▶ What this task involves
Your answer should be the lines of the data below that contain "CPUs".

╭─ Provided data

Computed properties of Hf2MoAg (P4/mmm)

This crystal was modelled from Hf2MoPt (P4/mmm) by replacing Pt by Ag.

Method
r2SCAN: meta-GGA DFT (our DFT code), gave the structure
HSE06: hybrid DFT (our DFT code), relaxed for itself

Computing times, on virtual CPUs of a shared AMD EPYC server
Method | k-points | One run
r2SCAN (our DFT code) | 12×12×6 | 57 s on 1 CPU
TM (VASP) | 12×12×6 | not given
r2SCAN+SOC (our DFT code) | 12×12×6 | 1.9 min on 1 CPU
HSE06 (our DFT code) | 10×10×5 | 40 s on 6 CPUs
PBEsol+DMFT (w2dynamics) | 16×16×8 | not given
One run is the wall time to compute the 4-atom cell from scratch, at fixed geometry with those k-points, plus any analysis of its bands, orbitals and charges, which differs between methods. DMFT's k-points and times are for primitive cells, which can have fewer atoms, and one run covers its bands and all the iterations of its loop.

╰─

▶ Response to this task
Computing times, on virtual CPUs of a shared AMD EPYC server
HSE06 (our DFT code) | 10×10×5 | 40 s on 6 CPUs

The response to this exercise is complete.